Month: May 2022

Variational picking of optimal surfaces

May 24, 2022 Examples No comments

A new paper is added to the collection of reproducible documents: A variational approach for picking optimal surfaces from semblance-like panels

We propose and demonstrate a variational method for determining optimal velocity fields from semblance-like volumes using continuation. The proposed approach finds a minimal-cost surface through a volume, which often corresponds to a velocity field within a semblance scan. This allows picked velocity fields to incorporate information from gathers that are spatially near the midpoint in question. The minimization process amounts to solving a nonlinear elliptic partial differential equation, which is accomplished by changing the elliptic problem to a parabolic one and solving it iteratively until it converges to a critical point which minimizes the cost functional.
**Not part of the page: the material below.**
Simulation summary

reaction of the F⁻ anion with Ge(OH)2F–OGe(OH)3 (model compound for GeO2) that cleaves the Ge–O linkage in water, microsolvated by 3 extra waters, 1 mol/L etchant, associative route / ωB97M-V/SMD//B3LYP-D4 (remark: this method missed its lab check) / Gibbs energy barrier at 25 °C (largest rise from the reactants or any minimum reached first) 50.6 kJ/mol / log10 of the Eyring rate per bond in s⁻¹ (25 °C, 1 mol/L of etchant) 3.9 / log10 of the second-order Eyring rate constant per bond in L mol⁻¹ s⁻¹ (25 °C, dilute limit) 9.1
the aqueous cleavage of the Si-O bond of SiF3-OB(OH)2 (a cluster model of borosilicate glass) by water, 3 further explicit waters, in pure water, associative path / ωB97M-V/C-PCM//B3LYP-D4 (remark: this method missed its lab check) / Gibbs energy barrier at 25 °C (largest rise from the reactants or any minimum reached first) 34.5 kJ/mol / log10 of the Eyring rate per bond in s⁻¹ (25 °C, in pure water) 6.7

The continuation approach operates by using a variational framework to iteratively minimize the cost of a velocity surface through successively less-smoothed semblance scans. The method works because a global minimum for the velocity cost functional can only exist when the semblance scan varies smoothly in space and convexly in the parameter being scanned. Using a discretization of the functional with a limited-memory Broyden-Fletcher-Goldfarb-Shanno (L-BFGS) algorithm we illustrate how the continuation approach is able to avoid local minima that would typically capture the iterative solution of an optimal velocity field determined without continuation. Incorporating continuation enables us to find a lower cost final model which is used for seismic processing of a field data set from the Viking Graben. We then utilize a field data set from the Gulf of Mexico to show how the final velocity model determined by the method employing continuation is largely independent of the starting velocity model, producing something resembling a global minimum. Finally, we illustrate the versatility of the variational picking approach by demonstrating how it may be used for automatic interpretation of a seismic horizon from the Heidrun Field.

Wave-equation time migration

May 23, 2022 Examples No comments

A new paper is added to the collection of reproducible documents: Wave-equation time migration

Time migration, as opposed to depth migration, suffers from two well-known shortcomings: (1) approximate equations are used for computing Green’s functions inside the imaging operator; (2) in case of lateral velocity variations, the transformation between the image ray coordinates and the Cartesian coordinates is undefined in places where the image rays cross. We show that the first limitation can be removed entirely by formulating time migration through wave propagation in image-ray coordinates. The proposed approach constructs a time-migrated image without relying on any kind of traveltime approximation by formulating an appropriate geometrically accurate acoustic wave equation in the time-migration domain. The advantage of this approach is that the propagation velocity in image-ray coordinates does not require expensive model building and can be approximated by quantities that are estimated in conventional time-domain processing. Synthetic and field data examples demonstrate the effectiveness of the proposed approach and show that the proposed imaging workflow leads to a significant uplift in terms of image quality and can bridge the gap between time and depth migrations. The image obtained by the proposed algorithm is correctly focused and mapped to depth coordinates it is comparable to the image obtained by depth migration.